> _DIRECTIONS_
1: List the three staple crops whose yields the system in the case study on crop yield prediction in Senegal can predict.
2: According to the case study on crop yield prediction in Senegal, how many AI engineers were on the team that built the project?

> _TEXT SEGMENT_
######
AI-Powered Crop Yield Prediction from Satellite Imagery for Food Security — Omdena Case Study
Discover how AI and satellite imagery improved crop yield prediction accuracy by 59% using CNN-LSTM and SARIMA models.

Executive Summary
Accurate crop yield forecasting is critical for strengthening food security and improving agricultural planning at scale. In Senegal, timely knowledge of what crops are growing and how much yield to expect remains essential for decision-making across the agricultural sector. This project, built by a team of 30 AI engineers in partnership with the Global Partnership for Sustainable Development Data, constructed an end-to-end satellite intelligence system capable of predicting crop yields across all fourteen Senegalese departments for three staple crops: Maize, Millet, and Rice. The system runs entirely on freely available satellite data and open source tools, eliminating the need for costly on-the-ground surveys.
Two parallel prediction pipelines were developed. The first uses a CNN LSTM deep learning architecture trained on spectral and temperature histograms derived from MODIS satellite imagery, with transfer learning from South Sudan and Ethiopia, reducing test set MSE for Maize from 0.2094 to 0.0849, a 59 percent improvement over training on Senegalese data alone. The second uses SARIMA time series forecasting of NDVI signals to produce yield estimates before the harvest season ends, achieving an absolute error of less than 25 percent for most Senegalese regions in the 2018 Sorghum validation year. Together, they deliver georeferenced yield estimates scalable to any district with satellite coverage.
The Yield Data Gap: Why Senegal’s Food Security Needs Better Intelligence
Senegal depends heavily on smallholder agriculture, with Maize, Millet, and Rice accounting for the bulk of domestic food production across markedly different agroclimatic zones — from the dense groundnut belt of the west to the irrigated river plains of the north and the mixed crop systems of the south. Reliable crop yield data is essential for everything from national food security planning to targeted subsidy distribution, import timing, and climate adaptation policy. Yet the dominant source of that data in Senegal and across much of Sub-Saharan Africa remains farmer self-reporting through seasonal surveys: a method that is slow, expensive, geographically uneven, and difficult to verify at scale.
Survey-based yield estimates are collected months after the harvest season ends, making them useless for in-season intervention. They suffer from response bias, sampling gaps in remote agricultural areas, and inconsistent collection methods across departments. For policymakers who need to act before food shortages compound into crises, the data arrives too late and with too little geographic resolution to be operationally useful.
Satellite imagery changes the calculus entirely. Satellites continuously observe the entire national territory at no incremental cost per hectare, producing spectral signals that reliably correlate with vegetation health and crop biomass. The technical challenge is not data access but building the pipeline that translates raw spectral observations into calibrated yield estimates tied to specific crop types, specific departments, and specific seasons. That is what this project set out to build.
######
> _GIVEN RECORDS_

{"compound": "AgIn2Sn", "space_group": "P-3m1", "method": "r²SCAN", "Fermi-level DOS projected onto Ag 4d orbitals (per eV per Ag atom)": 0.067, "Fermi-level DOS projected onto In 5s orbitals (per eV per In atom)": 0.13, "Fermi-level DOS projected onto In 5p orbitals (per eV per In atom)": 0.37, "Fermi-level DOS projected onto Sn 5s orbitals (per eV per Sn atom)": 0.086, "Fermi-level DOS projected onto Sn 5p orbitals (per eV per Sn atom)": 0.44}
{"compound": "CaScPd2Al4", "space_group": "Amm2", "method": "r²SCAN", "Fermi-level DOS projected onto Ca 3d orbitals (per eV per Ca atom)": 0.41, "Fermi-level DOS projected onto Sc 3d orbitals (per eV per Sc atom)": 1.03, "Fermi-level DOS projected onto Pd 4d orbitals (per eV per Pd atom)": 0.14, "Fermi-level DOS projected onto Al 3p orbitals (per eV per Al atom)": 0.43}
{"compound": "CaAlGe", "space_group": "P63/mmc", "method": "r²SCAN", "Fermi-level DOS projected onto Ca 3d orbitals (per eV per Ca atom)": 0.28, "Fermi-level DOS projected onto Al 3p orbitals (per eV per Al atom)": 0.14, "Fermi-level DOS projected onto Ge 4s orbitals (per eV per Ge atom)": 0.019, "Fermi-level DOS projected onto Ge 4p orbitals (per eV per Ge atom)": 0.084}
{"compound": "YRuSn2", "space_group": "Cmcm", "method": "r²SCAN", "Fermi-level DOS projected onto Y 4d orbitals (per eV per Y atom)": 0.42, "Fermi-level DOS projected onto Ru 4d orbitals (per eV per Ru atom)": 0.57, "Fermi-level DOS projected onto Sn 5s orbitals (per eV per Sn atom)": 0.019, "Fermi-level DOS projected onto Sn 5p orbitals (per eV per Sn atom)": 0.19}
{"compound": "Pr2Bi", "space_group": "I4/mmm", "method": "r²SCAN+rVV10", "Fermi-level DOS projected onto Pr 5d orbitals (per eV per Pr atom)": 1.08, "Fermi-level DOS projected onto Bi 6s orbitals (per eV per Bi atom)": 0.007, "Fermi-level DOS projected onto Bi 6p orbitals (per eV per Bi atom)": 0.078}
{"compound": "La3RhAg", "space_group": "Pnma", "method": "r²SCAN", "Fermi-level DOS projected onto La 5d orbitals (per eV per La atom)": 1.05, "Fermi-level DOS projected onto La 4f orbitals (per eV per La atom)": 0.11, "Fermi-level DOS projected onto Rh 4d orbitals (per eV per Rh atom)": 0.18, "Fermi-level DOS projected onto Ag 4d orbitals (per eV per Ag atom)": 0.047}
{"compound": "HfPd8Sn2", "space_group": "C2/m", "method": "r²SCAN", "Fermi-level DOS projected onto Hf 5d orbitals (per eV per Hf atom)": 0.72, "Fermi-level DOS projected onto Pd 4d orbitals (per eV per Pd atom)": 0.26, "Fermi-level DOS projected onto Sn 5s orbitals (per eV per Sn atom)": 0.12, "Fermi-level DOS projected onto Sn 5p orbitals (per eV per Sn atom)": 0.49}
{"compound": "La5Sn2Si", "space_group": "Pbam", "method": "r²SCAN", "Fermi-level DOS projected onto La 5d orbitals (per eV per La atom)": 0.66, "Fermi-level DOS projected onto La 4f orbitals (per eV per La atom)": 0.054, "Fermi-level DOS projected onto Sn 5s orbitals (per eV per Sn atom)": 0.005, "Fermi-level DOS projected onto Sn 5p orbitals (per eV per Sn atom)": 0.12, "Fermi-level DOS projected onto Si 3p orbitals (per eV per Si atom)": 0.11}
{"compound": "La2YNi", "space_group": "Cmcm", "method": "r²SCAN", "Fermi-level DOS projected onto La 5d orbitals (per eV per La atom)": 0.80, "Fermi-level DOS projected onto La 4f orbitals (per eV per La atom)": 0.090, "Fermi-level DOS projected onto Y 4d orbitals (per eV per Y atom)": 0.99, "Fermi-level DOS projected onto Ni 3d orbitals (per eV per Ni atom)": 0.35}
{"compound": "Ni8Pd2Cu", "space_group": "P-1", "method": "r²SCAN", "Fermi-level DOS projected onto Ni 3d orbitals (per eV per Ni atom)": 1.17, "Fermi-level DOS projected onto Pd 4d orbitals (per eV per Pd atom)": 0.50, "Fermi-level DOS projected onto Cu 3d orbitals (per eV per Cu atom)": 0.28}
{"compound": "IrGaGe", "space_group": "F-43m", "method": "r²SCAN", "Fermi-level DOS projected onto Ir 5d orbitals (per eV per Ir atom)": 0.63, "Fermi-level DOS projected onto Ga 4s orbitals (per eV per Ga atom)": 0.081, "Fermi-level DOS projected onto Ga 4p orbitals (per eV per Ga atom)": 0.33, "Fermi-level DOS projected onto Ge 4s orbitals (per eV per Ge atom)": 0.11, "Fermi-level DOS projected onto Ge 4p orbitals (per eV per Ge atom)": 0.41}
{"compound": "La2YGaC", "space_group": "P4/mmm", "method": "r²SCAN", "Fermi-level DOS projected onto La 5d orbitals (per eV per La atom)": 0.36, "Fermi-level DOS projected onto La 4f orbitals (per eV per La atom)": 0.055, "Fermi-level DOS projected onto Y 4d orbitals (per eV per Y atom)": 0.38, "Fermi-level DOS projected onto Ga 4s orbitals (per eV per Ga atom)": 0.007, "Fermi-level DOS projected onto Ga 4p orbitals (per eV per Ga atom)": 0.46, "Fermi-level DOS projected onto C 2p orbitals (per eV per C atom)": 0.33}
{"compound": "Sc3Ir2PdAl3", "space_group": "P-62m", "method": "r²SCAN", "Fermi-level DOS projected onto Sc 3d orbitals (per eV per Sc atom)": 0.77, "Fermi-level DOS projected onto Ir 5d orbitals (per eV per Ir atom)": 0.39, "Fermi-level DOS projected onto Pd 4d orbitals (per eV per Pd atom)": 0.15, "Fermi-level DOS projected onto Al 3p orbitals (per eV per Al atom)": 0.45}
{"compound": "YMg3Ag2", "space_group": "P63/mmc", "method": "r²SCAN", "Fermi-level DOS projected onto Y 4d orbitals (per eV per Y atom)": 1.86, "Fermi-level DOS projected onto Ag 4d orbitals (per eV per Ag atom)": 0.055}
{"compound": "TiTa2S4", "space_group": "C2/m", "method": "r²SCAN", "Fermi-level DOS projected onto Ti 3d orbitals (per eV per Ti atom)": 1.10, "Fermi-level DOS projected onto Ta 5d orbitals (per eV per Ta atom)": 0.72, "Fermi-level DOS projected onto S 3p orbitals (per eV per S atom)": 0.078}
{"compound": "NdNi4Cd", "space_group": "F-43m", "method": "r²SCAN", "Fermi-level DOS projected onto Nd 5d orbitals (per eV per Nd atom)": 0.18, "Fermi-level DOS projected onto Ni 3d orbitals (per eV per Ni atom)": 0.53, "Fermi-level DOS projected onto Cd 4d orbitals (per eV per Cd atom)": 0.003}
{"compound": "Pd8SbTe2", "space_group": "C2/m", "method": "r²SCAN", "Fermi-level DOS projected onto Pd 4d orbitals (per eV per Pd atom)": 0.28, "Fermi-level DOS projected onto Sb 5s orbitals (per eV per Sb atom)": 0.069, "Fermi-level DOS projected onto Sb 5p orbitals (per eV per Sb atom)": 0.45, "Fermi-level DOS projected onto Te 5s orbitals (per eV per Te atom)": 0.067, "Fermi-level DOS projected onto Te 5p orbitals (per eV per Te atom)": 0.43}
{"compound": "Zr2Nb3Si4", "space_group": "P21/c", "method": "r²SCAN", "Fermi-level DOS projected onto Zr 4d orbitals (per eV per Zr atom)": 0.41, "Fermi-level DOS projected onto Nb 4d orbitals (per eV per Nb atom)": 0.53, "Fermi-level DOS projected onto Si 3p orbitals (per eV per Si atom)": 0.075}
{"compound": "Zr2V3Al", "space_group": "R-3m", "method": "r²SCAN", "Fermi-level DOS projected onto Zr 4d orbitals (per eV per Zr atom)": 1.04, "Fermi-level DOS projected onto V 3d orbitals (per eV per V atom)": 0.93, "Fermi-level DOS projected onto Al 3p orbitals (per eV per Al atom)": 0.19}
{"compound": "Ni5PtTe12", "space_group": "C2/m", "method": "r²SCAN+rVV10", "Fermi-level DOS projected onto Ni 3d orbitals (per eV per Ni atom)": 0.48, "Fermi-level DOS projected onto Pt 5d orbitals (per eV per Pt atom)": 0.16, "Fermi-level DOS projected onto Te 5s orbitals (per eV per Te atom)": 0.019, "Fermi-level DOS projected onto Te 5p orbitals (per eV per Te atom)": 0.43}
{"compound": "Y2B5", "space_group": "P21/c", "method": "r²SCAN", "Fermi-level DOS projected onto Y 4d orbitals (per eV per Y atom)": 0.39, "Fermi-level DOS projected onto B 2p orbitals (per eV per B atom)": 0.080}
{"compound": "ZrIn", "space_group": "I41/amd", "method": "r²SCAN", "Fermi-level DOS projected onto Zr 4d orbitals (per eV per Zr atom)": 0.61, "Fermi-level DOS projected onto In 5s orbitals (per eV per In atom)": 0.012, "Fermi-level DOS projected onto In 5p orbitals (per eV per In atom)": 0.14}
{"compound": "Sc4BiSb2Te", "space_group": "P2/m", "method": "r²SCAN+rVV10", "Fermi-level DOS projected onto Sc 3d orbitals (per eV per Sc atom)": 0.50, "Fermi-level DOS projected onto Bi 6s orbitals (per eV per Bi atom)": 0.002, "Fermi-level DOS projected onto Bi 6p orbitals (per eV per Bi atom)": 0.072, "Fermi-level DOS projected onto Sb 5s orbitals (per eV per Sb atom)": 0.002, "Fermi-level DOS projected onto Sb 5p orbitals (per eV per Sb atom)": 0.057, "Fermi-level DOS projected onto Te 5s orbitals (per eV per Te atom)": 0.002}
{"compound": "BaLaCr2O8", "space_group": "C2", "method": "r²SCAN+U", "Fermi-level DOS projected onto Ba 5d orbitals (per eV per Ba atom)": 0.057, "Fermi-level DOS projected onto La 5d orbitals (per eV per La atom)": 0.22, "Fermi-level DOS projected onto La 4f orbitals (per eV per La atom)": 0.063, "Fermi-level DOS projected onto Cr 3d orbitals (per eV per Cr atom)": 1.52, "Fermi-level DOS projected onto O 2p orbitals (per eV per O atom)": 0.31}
######
> _ANSWERS TO THE PROBLEMS_
1: Maize, Millet, and Rice

2: 30